The 21-year-old Brown beat world champ Simone Manuel head-to-head for U.S. Open gold, taking seven tenths of a second off her best time and giving Team USA another potentially 52-second leg for its 4×100 free relay come Tokyo.

Brown is still just figuring out this event. In June of 2018, she went 54.52, dropping 1.7 seconds off a lifetime-best that she hadn’t matched since 2014 Junior Nationals. Last summer, she surged even further to 54.13 at U.S. Nationals. And this winter, Brown added a 53.42 that ranks #1 among Americans this season, displacing a 53.44 from Manuel at the Greensboro Pro Swim Series.

Last summer at Worlds, Team USA got a 52-second leadoff from Mallory Comerford on the 4×100 free relay, and a 52.6 split from Abbey Weitzeil, with Manuel anchoring in 51.9. But a 53.4 split from Kelsi Dahlia was the difference, as Australia bested that leg by eight tenths and then won the race by the same margin.

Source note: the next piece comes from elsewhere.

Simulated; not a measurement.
{"formula": "PbCd4O5", "space_group": "I4/m", "property": "band gap", "method": {"name": "HSE06, without phonons or spin–orbit coupling, but for the values that name the coupling", "program": "dft", "known_error": "In our tests on 31 oxides and halides of Zn, Cd, Ga, In, Ge, Sn or Sb, HSE06's gap was nearly always narrower than the measured one, by 0.55 eV on average."}, "notes": ["HSE06's band edges were sought on its k-mesh, at points where the ground state's bands lie at or near their edges, and where its own levels pointed to a narrower gap. So a place that symmetry doesn't fix is usually taken from those bands, and is only rough.", "The change that spin–orbit coupling makes to the gap is from HSE06 made self-consistent with it.", "Coordinates of k are in the reciprocal axes of the conventional cell."], "structure": {"cell": {"a": 7.555, "c": 4.882}, "sites": [["Pb", "2a", 0, 0, 0], ["Cd", "8h", 0.1976, 0.3969, 0], ["O", "2b", 0, 0, 0.5], ["O", "8h", 0.1128, 0.6842, 0]], "relaxed_in": "r²SCAN", "starting_structure": "a calculated one from the Alexandria database"}, "values": {"band_gap_eV": 1.49, "gap_type": "indirect", "valence_top_at": "zone-boundary point k = (0.5, 0.5, 0.5)", "conduction_bottom_at": "near k = (0.17, 0.25, 0)", "least_direct_gap_eV": 2.66, "least_direct_gap_at": "zone-boundary point k = (0.5, 0, 0.5)", "band_gap_with_spin_orbit_eV": 1.46, "least_direct_gap_with_spin_orbit_eV": 2.31}, "ground_state": {"method": "r²SCAN", "program": "dft", "energy_above_hull_meV_per_atom": 76, "band_gap_eV": 0.92, "band_gap_with_spin_orbit_eV": 0.91, "magnetic_order": "none"}, "run_times": {"this_property": ["HSE06 single point with band energies, 2 runs (10 atoms): 24 s (45 k-points, bands at 3 k-points) and 42 s (6×6×6 k-mesh, bands at 2 k-points) on 16 vCPUs (Intel Xeon).", "HSE06+SOC single point with band energies (10 atoms, 45 k-points, bands at 3 k-points): 1.7 min on 16 vCPUs (Intel Xeon).", "Together these used 45 vCPU-minutes."]}}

If Brown can join Manuel, Comerford and Weitzeil as 52-second legs, though, the U.S. could actually be in business to challenge the once-untouchable Australians. The Aussies hold the world record at 3:30.05, and did that with a 54.0 leadoff (though it also took a 51.0 anchor from Cate Campell). Australia, like the U.S., is really trying to solidify its final leg after potentially losing Shayna Jack to a doping suspension. Brown’s swim might just make this a race in an event where Australia’s supremacy hasn’t even been in question since they started smashing world records in 2014.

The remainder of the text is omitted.